Smart told that august group, which he has spoken to at the Methodist Home for Children and Youth each of the seven years he has been at Georgia, that the Bulldogs’ star linebacker set a Smart-era record last season that he’s not sure will be broken. The intriguing part is it had nothing to do with tackles, pressures or any on-field statistics.
Smart said he had the team vote on team captains later than usual last season. When they did, on the night before the Orange Bowl matchup, Dean received 115 of a possible 130 votes from his teammates.
“Most we’d ever had before was 105, which was Azeez (Ojulari, in 2020),” Smart said. “That told me that these guys want discipline, because the one guy that was the most disciplined on our team was Nakobe Dean. This young man was different.”
Later, Smart shared another story on another linebacker. He told the group about a call he got from an NFL coach who had interviewed linebacker Channing Tindall at the NFL combine earlier this month. The coach, whom Smart did not name, told him that Tindall blew away his interviewers and impressed them with his answer to one trap question in particular.
The coaches pointed out that Tindall had never started in his UGA career and asked him how he felt about that.
“All of those guys, collectively, have talent, but they don't have experience. The only way to get experience is time."
“The response they were looking for was jealousy, envy, ‘too many really good linebackers,’ the coaches or ‘I should’ve been,’” Smart relayed. “Instead, he said, ‘Actually I started every game all four years. I started on punt team, I started on kickoff, I started on kickoff return, I started on punt return. At our place, the University of Georgia, special teams mean so much if you start on that, you’re more honored than if you’re an offensive or defensive starter.’ Everybody was like, ‘Wow.’ It meant more to those coaches and general managers that he had the wisdom to answer that train wreck of a question the way he saw it.”
Smart’s anecdotes to the TD Club illustrate two things: One, including senior Quay Walker, Georgia had some really good linebackers last year who are going to be rewarded in next month’s NFL draft; and, two, that the Bulldogs are going to be missing some really good linebackers this year.

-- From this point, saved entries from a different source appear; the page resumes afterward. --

First-principles data

Formula & Symmetry & Theory & Remark & E$_{mix}$ (ref. Na$_2$CuF$_4$ and Na$_2$PdF$_4$, both P21/c) [meV atom⁻¹] \\
\hline
Na$_4$CuPdF$_8$ & P$\bar{1}$, #2 & DFT-r2SCAN & doubtful: the cell and its end members may not have kept one structure & 19.93 \\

Computed values

## S-for-Al substitution at the Σ7 [-111] (321) symmetrical tilt GB of RuAl (CsCl prototype), 1.0 solute atoms per nm²
DFT (r2SCAN) results
shortest sulfur-ruthenium distance: 2.24 angstrom
shortest sulfur-aluminum distance: 2.74 angstrom
Bader charge qB of the S impurity: -0.64 e
expansion normal to the boundary relative to the clean boundary: -0.03 angstrom

## interstitial S at the asymmetric 70° grain boundary (10 -6 -4 1)/(8 -6 -2 -9) in hcp Ru, site ranked 25 of 76 from the most stable by a learned potential, 0.99 solute atoms per nm²
DFT (r2SCAN) results
shortest sulfur-ruthenium distance: 2.16 angstrom
Bader charge qB of the S impurity: -0.54 e
V_Vor of solute S: 13.4 Å³

## ruthenium monosilicide (RuSi) [Pm-3m], bound S–vacancy pair, with the vacancy on the Si site,, S next to 8 Ru and 5 Si
DFT (r2SCAN) results
shortest sulfur-ruthenium distance: 2.40 angstrom
shortest sulfur-silicon distance: 2.78 angstrom
S–vacancy distance (vacancy on the nearest ideal Si site): 0.21 angstrom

Compound; Space group; System; Method; Remark; Result
4H-SiC; P6₃mc, hexagonal; Ni at an interstitial site, 4H polytype, neutral charge state, defect concentration 1 × 10²⁰ cm⁻³; HSE06 (partly with r2SCAN force constants) + T-matrix and Boltzmann transport; "the same calculation in r2SCAN missed its lab check; from a small supercell, whose images affect the defect strongly"; "average phonon-defect scattering rate at 2 THz due to force-constant changes only 0.067 ns⁻¹; average phonon-defect scattering rate at 3 THz due to force-constant changes only 0.37 ns⁻¹; average phonon-defect scattering rate at 4 THz due to force-constant changes only 1.3 ns⁻¹; average phonon-defect scattering rate at 6 THz due to force-constant changes only 8.7 ns⁻¹; average phonon-defect scattering rate at 8 THz due to force-constant changes only 41 ns⁻¹; average phonon-defect scattering rate at 12 THz due to force-constant changes only 52 ns⁻¹"
zinc-blende GaP; F-43m; Ge on Ga's site, charge +1, no free-carrier scattering, 1e20 defects/cm³; HSE06 (partly with r2SCAN force constants) + T-matrix and Boltzmann transport; "the same calculation in r2SCAN missed its lab check on dopants that give free carriers; the defect's scattering is probably a little low"; "average phonon-defect scattering rate at 0.5 THz due to force-constant changes only 0.00050 ns⁻¹; average phonon-defect scattering rate at 1 THz due to force-constant changes only 0.0084 ns⁻¹; average phonon-defect scattering rate at 1.5 THz due to force-constant changes only 0.048 ns⁻¹; average phonon-defect scattering rate at 2 THz due to force-constant changes only 0.26 ns⁻¹; average phonon-defect scattering rate at 3 THz due to force-constant changes only 6.7 ns⁻¹"
diamond (C); -; B at an interstitial site, uncharged, spin moment 1 μ_B per defect, 1e20 defects per cm³; r2SCAN + T-matrix and Boltzmann transport; "this method missed its lab check; leaves out scattering by the defect's spin or reorientation"; "average phonon-defect scattering rate at 4 THz due to force-constant changes only 0.60 ns⁻¹; average phonon-defect scattering rate at 6 THz due to force-constant changes only 4.0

Fortunately, Georgia has recruited the inside linebacker position hard the past couple of years. And one name, in particular, keeps coming up in the daily discussions of who is looking good in Georgia’s spring workouts: sophomore Jamon Dumas-Johnson.
The 6-foot-1, 235-pound linebacker has been standing out with the No. 1 defense through the first two weeks.

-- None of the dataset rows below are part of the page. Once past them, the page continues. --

Computed values

Compound	Symmetry	Case	Theory	Result
monoclinic Mg₂CdCaSe₄	Cm	on the lattice of Mg2CdCaS4	HSE06@PBE	calculated direct band gap 2.813 eV
monoclinic Au₃CuSn₄	C2/m	-	r²SCAN	atomic volume 21.9 A^3/atom
rhombohedral SnGe₂Si₂	R3m	-2.4% biaxial strain in the (0001) plane	GGA-PBE	a-axis lattice constant 3.975 angstrom; length of lattice vector c 51.94 angstrom; mass per unit volume 4.487 g/cm³; mean NN distance 2.461 angstrom; minimum first-shell coordination distance d_min of Sn 2.601 angstrom; first-shell Sn bond distance (max.) 2.755 angstrom
tetragonal In₂GaAlSb₄	P4̄m2	-	r²SCAN	average electron effective mass 0.03 mₑ
orthorhombic PdPt₂Ni₉	Cmmm	-	EAM (force field)	VRH shear modulus G 69.20 GPa; VRH Young's modulus 186.1 GPa
rhombohedral Al₄As₃Sb	R3m	+2% biaxial strain in the (0001) plane	PBE+D3(BJ)	energy difference ΔE with respect to the unstrained lattice 8.497 meV per atom; mean in-plane stress σ∥ (positive = tensile) 2.728 GPa
trigonal NbWS₃Se	P3m1	+3% biaxial strain in the (0001) plane, other dimensions held	rev-vdW-DF2	density of electronic states g(E) within roughly 0.2 eV on either side of the Fermi level 0.494 states/eV per atom; energy difference ΔE with respect to the unstrained lattice 24.84 meV per atom; mean in-plane stress σ∥ (positive = tensile) 6.691 GPa
rhombohedral PbSiGe₂	R3m	-2% biaxial strain in the (11-20) plane	GGA-PBE	length of lattice vector c 20.69 angstrom; mass per unit volume 5.956 g/cm³; mean NN distance 2.488 angstrom; minimum first-shell coordination distance d_min of Si 2.394 angstrom; first-shell Si bond distance (max.) 2.541 angstrom; strain perpendicular to the (112̄0) plane 1.442 %
trigonal Hg₄S₂SeTe	P3m1	P3m1 order with 20% unlike pairs	Stillinger-Weber (force field)	atomic volume 27.7 A^3/atom
orthorhombic SnSiO₄	Cmmm	-1.5% biaxial strain in the (001) plane	rigid-ion Morse (force field)	minimum optical phonon frequency ω_min at the Γ point (imaginary modes negative) -229.5 cm^-1
GaIn5As6	Pmm2	-	r²SCAN	mass per unit volume 5.507 g/cm³; mean NN distance 2.581 angstrom; a-axis lattice constant 4.267 angstrom; cell parameter along the b axis 12.82 angstrom; length of lattice vector c 6.026 angstrom; mean bond length between the In site and its 4 nearest neighbours 2.638 angstrom
LaAlO3	Imma	-	MACE-MPA-0+D3(BJ) (machine-learned potential)	energy difference ΔE with respect to the Pm3̄m phase -5.35 meV per atom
InGa2Al3N6 [P3m1], -2.4% biaxial strain in the (10-10) plane, other dimensions held by PBE+D3 -> theoretical E_gap 1.4 eV
MgCo6P4 [P-6m2], uniaxial strain ε = +1% along [0001] by DFT (r2SCAN) -> N(E) within ~0.4 eV of EF 0.547 states/eV per atom, E_strained − E_unstrained 0.825 meV/atom, uniaxial stress σ (positive in tension) 2.303 GPa
In3Al3N5P [P3m1], ε_biax = +2.4% in the (0001) plane by DFT (r2SCAN) -> N(E) within ~0.4 eV of EF 0.061 states/eV per atom, ⟨σ∥⟩ (tension positive) 5.382 GPa
Sc2SSeTe, two-dimensional (2D) nanosheet by hybrid DFT (HSE06) (remark: doubtful) -> IP 6.0 eV
LiScFe2O4 [P4/mmm] by WC -> N(E) within ~0.2 eV of EF 0.457 states/eV per atom, degree of spin polarisation around EF -58.78 %, highest spin moment of any atom 2.490 μ_B
Al3B5N8 [C2], ε_biax = +1.5% in the (100) plane by rev-vdW-DF2 -> maximum distance from B to its first-shell neighbors 1.593 Å, out-of-plane strain normal to (100) -1.628 %
C15 Laves phase BaPt2 by DFT (r2SCAN) -> mean atomic volume 22 Å³/atom
Sn3GeTe4 [R3m], under uniaxial strain of -3.6% in the [11-20] direction, other dimensions fixed by DFT (PBEsol) -> theoretical E_gap 0.0 eV
Cd4SSeTe2 [Pm] by Stillinger-Weber (force field) -> mean atomic volume 30 Å³/atom
PtNi3Al4 [R3] by PW91 -> mean atomic volume 13 Å³/atom
InAl3N4 [Pm], constrained to the GaAl3N4 lattice by DFT (PBE) -> theoretical direct gap Eg,dir 2.409 eV
VTaSe4 [P-6m2], spins ferromagnetic by vdW-DF-cx (remark: doubtful: it includes the strain energy of another functional's geometry) -> formation enthalpy -0.8 eV/atom
Pr5Co2In4 [Pbam] by DFT (PBE) -> formation enthalpy -0.4 eV/atom
alpha-Si3N4 [P31c], +2.4% biaxial strain in the (0001) plane by DFT (PBE) -> out-of-plane strain normal to (0001) -1.215 %
Pb2SSe [R-3m], [1-100], [0001] shear strain component = +1.5% by RPBE -> E_strained − E_unstrained 0.815 meV/atom, shear stress 0.587 GPa
GeSnO4 [Cmmm] by DFT (PBE) -> mean atomic volume 11 Å³/atom
ScCoTe [P-43m] by DFT (PBEsol) -> total-energy difference E − E(ordered F-43m) 533.0 meV/atom
Ga3AlN4 [Pm], ε_biax = -2% in the (001) plane by DFT (PBE) -> mean atomic volume 11 Å³/atom
MgZnO2 [P3m1], +2% biaxial strain in the (0001) plane, other dimensions held by DFT (PBE) (remark: without LO-TO splitting) -> highest optical phonon frequency at Γ 492 1/cm
Al2AsSb [P-4m2] by DFT (r2SCAN) -> conduction-band effective mass 0.18 m_e
InGa3N2Sb2 [Cm] by MACE-MPA-0 (machine-learned potential) -> formation enthalpy 0.0 eV/atom
Mg2SeTe [R3m] by DFT (r2SCAN) -> theoretical direct gap Eg,dir 2.366 eV
WAsO4 [I4_1/a] by PET-OMAD-S (machine-learned potential) -> mean atomic volume 11 Å³/atom
GaAlNSb [R3m] by PBE+D4 -> formation enthalpy -0.1 eV/atom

“He goes by ‘Pop’ for us,” Smart said. “Pop has done a good job. He’s getting opportunity, that’s the biggest thing I would say. You could make a case that he is probably where all those guys, Quay, Channing, Nakobe, were in their second year.”

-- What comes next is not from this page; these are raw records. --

Computed values

orthorhombic yttrium iron boride YFe4B12 [Immm]
functional: r²SCAN
formation energy per atom: 0.29 eV per atom

rhombohedral yttrium bismuth telluride Y2Bi2Te3 [R-3m]
functional: r2SCAN+rVV10
mean atomic volume: 34.9 Å³/atom

cubic potassium silver fluoride KAgF3 [Pm-3m]
functional: r²SCAN
net magnetization: 0.00 μB per atom

KMnO2 [C2/m]
functional: r2SCAN+U+rVV10
density ρ: 4.09 g/cc
decomposition energy ΔEd (compound minus competing phases): 6 meV per atom

monoclinic Cu3Ra4TeO12 [C2/m]
functional: r²SCAN
net magnetization: 0.00 μB per atom

tetragonal tantalum tungsten copper silicide Ta2WCu2Si2 [I4/mmm]
functional: PBE
net magnetization: 0.00 μB per atom

AgScSe2 [P21/m]
functional: r²SCAN
formation energy per atom: -1.23 eV per atom

Cr2O5 [I213]
functional: r2SCAN+U
mean atomic volume: 27.3 Å³/atom

tetragonal thallium zinc bromide Tl3ZnBr5 [I4/mcm]
functional: HSE06
calculated band gap Eg: 3.69 eV

Li2AlMoO4 [Cmc21]
functional: r2SCAN+U
mean atomic volume: 9.0 Å³/atom

monoclinic potassium chromium tin oxide KCrSnO4 [Pm]
functional: r²SCAN
calculated band gap Eg: 2.59 eV

trigonal HfAl2Sr2BaO8 [P-3]
functional: HSE06
calculated lowest direct bandgap: 5.46 eV
density ρ: 5.64 g/cc
decomposition energy ΔEd (compound minus competing phases): 48 meV per atom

Simulation summary

compound & symmetry & case & method & remark & result & lab value \\
\hline
AuIn$_2$ & Fm$\bar{3}$m & Ag atom occupying an Au lattice site, 1 in 8 & DFT-r2SCAN & doubtful & density of states within about 0.4 eV of the Fermi energy 0.304 states/eV per atom & - \\
TiAs & P6$_3$/mmc & (11$\bar{2}$0) slab, 5.4 Å film & DFT-PBE & - & density of states within about 0.4 eV of the Fermi energy 0.716 states/eV per atom & - \\
NaCl-type LaAs & - & neutral As monovacancy, 32-atom cell & vdW-DF & - & density of states within about 0.4 eV of the Fermi energy 0.293 states/eV per atom & - \\
Th2Sn3Bi3 & R-3m & Pb substituting for Sn, 1 in 12 & DFT-r2SCAN & - & density of states within about 0.4 eV of the Fermi energy 0.561 states/eV per atom & - \\
Ga$_3$AlAs$_2$Bi$_2$ & Pm & - & PBE+D3(BJ) & - & density of states within about 0.4 eV of the Fermi energy 0.113 states/eV per atom & - \\
HfFe$_2$ & Fd$\bar{3}$m & Zr atom occupying a Hf lattice site, 25% Zr & DFT (LDA) & - & density of states within about 0.4 eV of the Fermi energy 1.240 states/eV per atom; spin polarization near E$_F$ -13.95 %; net magnetic moment of the simulation cell (spin only) 7.449 μ_B; highest spin moment of any atom 1.070 μ_B & - \\
Ti$_5$CN$_4$ & C2/m & neutral Ti monovacancy (next to 6 N), 30-atom cell & DFT (LDA) & - & density of states within about 0.4 eV of the Fermi energy 0.288 states/eV per atom & - \\
WSnSe$_4$ & P$\bar{6}$m2 & - & rev-vdW-DF2 & doubtful: the average over energy may be far from the value at the Fermi level itself, and can even change the other way & density of states within about 0.4 eV of the Fermi energy 0.293 states/eV per atom & - \\
ZrTiS3Se & P3m1 & P substituting for S (site 2 of 3), 1 in 12 & DFT-r2SCAN & doubtful & density of states within about 0.4 eV of the Fermi energy 0.231 states/eV per atom & - \\
CrB-type NbB & - & C atom occupying a B lattice site, 1 in 14 & DFT-PBE & - & density of states within about 0.4 eV of the Fermi energy 0.257 states/eV per atom & - \\
HgGeN2 & P3m1 & Li substituting for Hg, 25% Li & AM05 & - & density of states within about 0.4 eV of the Fermi energy 0.234 states/eV per atom & - \\
CoNiSi$_2$ & Pmmm & Pt atom occupying a Co lattice site, under -3.6% of biaxial strain in the (100) plane, 1 in 8 & DFT-PBEsol & - & density of states within about 0.4 eV of the Fermi energy 0.513 states/eV per atom; spin polarization near E$_F$ -8.80 %; net magnetic moment of the simulation cell (spin only) 1.658 μ_B; highest spin moment of any atom 0.271 μ_B & - \\
W$_2$B & I4/mcm & neutral H interstitial, 24-atom cell & DFT-PBE & - & density of states within about 0.4 eV of the Fermi energy 0.517 states/eV per atom & - \\
Ni2AgSn & Fm-3m & Li substituting for Ni, 1 in 16 & optB88-vdW & - & density of states within about 0.4 eV of the Fermi energy 0.565 states/eV per atom & - \\
TiPdCdZn & Pmm2 & Al atom occupying a Zn lattice site, 25% Al & DFT-PBEsol & - & density of states within about 0.4 eV of the Fermi energy 0.733 states/eV per atom & - \\
LaBC & I4mm & - & DFT-PBEsol & - & density of states within about 0.4 eV of the Fermi energy 0.477 states/eV per atom; enthalpy of mixing ΔH$_{mix}$ from the I4/mmm end members LaC$_2$ and LaB$_2$ 14.86 meV/atom & - \\
Ta$_2$Si & I4/mcm & - & revPBE & - & density of states within about 0.4 eV of the Fermi energy 0.593 states/eV per atom & - \\
Rb$_2$WCl$_6$ & Fm$\bar{3}$m & neutral W monovacancy, 36-atom cell & LAK & doubtful & density of states within about 0.4 eV of the Fermi energy 0.405 states/eV per atom & - \\
B1 ZrN & - & - & WC & - & density of states within about 0.4 eV of the Fermi energy 0.316 states/eV per atom & - \\
Ga & Cmce & - & PBE+D3 & doubtful & density of states within about 0.4 eV of the Fermi energy 0.227 states/eV per atom & - \\
MnFe$_3$CoNi$_{11}$ & P4/mmm & - & DFT-r2SCAN & - & density of states within about 0.4 eV of the Fermi energy 0.569 states/eV per atom; spin polarization near E$_F$ -46.62 %; highest spin moment of any atom 3.367 μ_B & - \\
TiTaNbAl$_9$ & Fmm2 & neutral Al monovacancy (next to 8 Al, 2 Ta and 2 Ti), 36-atom cell & DFT-r2SCAN & - & density of states within about 0.4 eV of the Fermi energy 0.357 states/eV per atom & - \\
ordered CaAs$_{0.5}$P$_{2.5}$ & Cm & - & DFT-PBEsol & - & density of states within about 0.4 eV of the Fermi energy 0.096 states/eV per atom; enthalpy of mixing ΔH$_{mix}$ from the C2/m end members CaAs$_3$ and CaP$_3$ 22.70 meV/atom & - \\
WTiO4 & P-421m & neutral W vacancy, 24-atom cell & optB88-vdW & - & density of states within about 0.4 eV of the Fermi energy 0.223 states/eV per atom & - \\
Ti4AlC2Sb & P-6m2 & Ge substituting for Al, 1 in 4 & DFT-PBEsol & - & density of states within about 0.4 eV of the Fermi energy 0.503 states/eV per atom & - \\
Ti$_8$C$_5$ & R$\bar{3}$m & - & DFT-r2SCAN & - & density of states within about 0.4 eV of the Fermi energy 0.471 states/eV per atom & - \\
Ta$_3$SiGe$_4$ & P$\bar{4}$3m & - & DFT-r2SCAN & - & density of states within about 0.4 eV of the Fermi energy 0.686 states/eV per atom & - \\
Pt & Fm-3m & - & optB88-vdW & - & density of states within about 0.4 eV of the Fermi energy 1.570 states/eV per atom; free-carrier plasma energy averaged over all directions 8.359 eV; ρ × λ (directional average) 3.648 10⁻¹⁶ Ω m² & plasma energy = 6.6 eV (300 K, infrared Drude fit) \\
AuBe5-type ZrNi$_5$ & F$\bar{4}$3m & neutral Ni monovacancy (16-fold site), 24-atom cell & DFT (LDA) & doubtful & density of states within about 0.4 eV of the Fermi energy 1.137 states/eV per atom & - \\
Ti$_2$MoWH$_2$ & Cm & neutral W antisite on the Mo site, 24-atom cell & DFT-PBEsol & - & density of states within about 0.4 eV of the Fermi energy 0.611 states/eV per atom & - \\
MoReS$_2$Te$_2$ & Imm2 & - & LAK & - & density of states within about 0.4 eV of the Fermi energy 0.389 states/eV per atom & - \\
ordered Hf$_{0.5}$Ti$_{0.5}$Si$_2$ & Amm2 & - & vdW-DF & - & density of states within about 0.4 eV of the Fermi energy 0.274 states/eV per atom & - \\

Teammates have been even more emphatic of their praise for “Pop,” who played in 14 of the Bulldogs’ 15 games last season and finished with 22 tackles, two sacks and an interception for a 20-yard touchdown.
“Jamon is definitely one of those ball guys,” senior safety Christopher Smith said. “He’s always looking to get the ball. He probably gets more shots on (the) ball than probably anybody. He’s always running on the field, like, ‘Chris, get a punch-out! Get a punch-out!’ So, he’s keeping that in my mind. And to see a guy that young have that kind of mindset about the ball, the ball, the ball, it’s definitely amazing.”
Georgia will look to Dumas-Johnson, Smael Mondon, Xavian Sorey, Trezmen Marshall, Rian Davis, Jalon Walker and C.J. Washington to try to fill the voids left behind by that exceptional trio of linebackers led by Dean.
“All of those guys, collectively, have talent, but they don’t have experience,” Smart said. “The only way to get experience is time.”
Dumas-Johnson, for one, would seem to be in line to get some time.